Research on user interactions in online platforms has primarily focused on conflict, controversies, and affective polarization (Addawood et al. 2017; Garimella et al. 2018; Lamba et al. 2015; Mejova et al. 2014; Conover et al. 2021), analyzing these social behaviors mostly through sentiment and topic analysis. In particular, Kumar et al. (2018) used Reddit data to study conflictual interactions of users across different communities. They found that less than 1% of communities start the majority of conflicts and that such conflicts are initiated by highly active community members and carried out by significantly less active members. In our work, instead, we are interested in studying the role of disagreement among users. Despite the plethora of studies about the role of polarization and conflict in online conversations, the question of if and how disagreement affects people’s moral judgments remains unexplored.
Growing social networks
Conversational data, such as the actions and interactions of users in online platforms, can be modeled as dynamic social networks (Newman 2003; Scott 2000; Wasserman and Faust 1994).

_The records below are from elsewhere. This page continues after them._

Computed values

compound  symmetry  case  theory  remark  result  observed
hexagonal MoN  P6₃/mmc  +0.8% uniaxial strain along [1-100]  DFT-HSE06  -  theoretical VBM–CBM gap 0.00 eV  unstrained MoN (phase not stated): band gap = 0 eV (a metal, no gap)
orthorhombic Cu₂ZnSnS₄  Fmm2  -  DFT-r2SCAN  -  energy per atom referenced to the I4̄ atomic arrangement 2.765 meV/atom  -
orthorhombic Al₂B₄N₃As₃  Amm2  -  rVV10  -  effective mass of electrons 0.44 m_0  -
hexagonal Co₇Ni  P6̄m2  on the lattice of Co7Pd  DFT-r2SCAN  -  electronic DOS in a window of about ±0.2 eV centered on the Fermi energy 0.798 states/eV per atom; spin polarisation of the electronic states near the Fermi level -68.76 %; largest on-site spin moment 1.908 μ_B  -
tetragonal Si  P4₂/mnm  -  mBJ  -  theoretical VBM–CBM gap 1.96 eV  Si (phase not stated): band gap = 1.12 eV (298 K, indirect, bulk)
hexagonal Hf₃Zr₃PdSb₂  P6̄2m  +4.5% biaxial strain in the (0001) plane  DFT-r2SCAN  -  relative change in the (0001) interplanar spacing -3.641 %  -
wurtzite MnTe  -  -  DFT-PBEsol  not the ground state  a-axis lattice constant 4.426 angstrom; c-axis lattice parameter 7.218 angstrom; mass density 4.950 g/cm^3; mean nearest-neighbour (NN) spacing 2.708 angstrom; shortest Te–neighbor distance in the first coordination shell 2.708 angstrom; maximum distance from Te to its first-shell neighbors 2.713 angstrom  a = 4.48, c = 7.32 Å (wurtzite, 298 K); MnTe (hexagonal, P63/mmc): density = 6 g/cm³ (298 K)
Dy2Si2O7  C2/m  -  DFT-PBEsol  -  total magnetic moment per atom 0.91 μB per atom  -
| formula | space group | case | method | result |
|---|---|---|---|---|
| TaNb3Mo | #2 | - | r2SCAN | density of states within about 0.4 eV of the Fermi level 1.063 states/eV per atom |
| Fe3PtNi2 | P4/mmm | (110) surface, 7.3 Å film | PBEsol | density of states within about 0.2 eV of the Fermi level 1.040 states/eV per atom; largest spin moment on one atom 2.997 μB |
| MgBeSn2As4 | I-4 | (100) surface, 5.8 Å film | HSE06 | surface energy 0.7 J/m2 |
| TaMnCo2 | #225 | vanadium replacing manganese, 1 in 8 | r²SCAN+rVV10 | density of states within about 0.4 eV of the Fermi level 0.449 states/eV per atom; spin polarisation near the Fermi level 74.64 %; net spin moment of the cell 45.79 μB; largest spin moment on one atom 3.669 μB |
Computed values

According to r2SCAN, Cd substituting for Ga in Sc3NiGa2Al3 in P31m (1 in 6) has a lattice constant a of 6.666 Å, a lattice constant c of 4.036 Å, a mean distance from the doped site to its 9 nearest neighbours of 2.820 Å and a change in volume per atom of 1.506 %.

[HSEsol] In15RhTe8S16 (space group Cm), spin-restricted: formation energy = -0.53 eV/atom
[r2SCAN+U] Ca4MnO5 (space group R-3m): formation energy = -3.01 eV/atom
[r2SCAN] Sc4NiCu (space group F-43m): formation energy = -0.26 eV/atom
[r2SCAN] Gd2CF2 (space group P-3m1): formation energy = -2.59 eV/atom
[r2SCAN+rVV10] Gd2NCl2 (space group P-3m1): formation energy = -2.25 eV/atom
[HSE06] BaV4O9 (space group P2/c): formation energy = -2.75 eV/atom
[PBEsol] Ru63Cu (space group Fmm2): formation energy = 0.02 eV/atom
[PBE0] Zr7Mo(P2O7)8 (space group P-1): formation energy = -2.72 eV/atom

For example, a follower-followee relationships, Facebook friendship links, e-mail or message exchanges, and retweet patterns. When these networks are not synthetic but taken from real user interaction data, they are commonly referred to as “real social networks” (Newman 2003; Leskovec et al. 2005) to emphasize that the original data originates from actual networks rather than mechanistic models. These types of networks include a wide variety of online connections such as friendship or following relations in social media (e.g., X), interactions such as sharing messages, replying to emails, or real-life interactions (e.g., academic co-authorship). The properties of this category of networks have been extensively studied from both a static and a dynamic perspective. The structural evolution of growing social networks has been intensively studied by Newman, who analyzed structural properties of some models of growth (Newman 2003), proved that preferential attachment is the origin of power-law degree distributions in collaboration networks (Newman 2001), and developed a new growing model that reproduces features of real-world friendship networks (Jin et al. 2001). However, most research has focus on studying structural properties of networks after a sufficiently long period, rather than on how such properties evolve during networks’ growth (See Table 2). An exception is the work of Leskovec (Leskovec et al. 2005) who, through empirical observation of four real graphs (three of which were social) growing over time, demonstrated that such networks become denser over time and that their diameter shrinks.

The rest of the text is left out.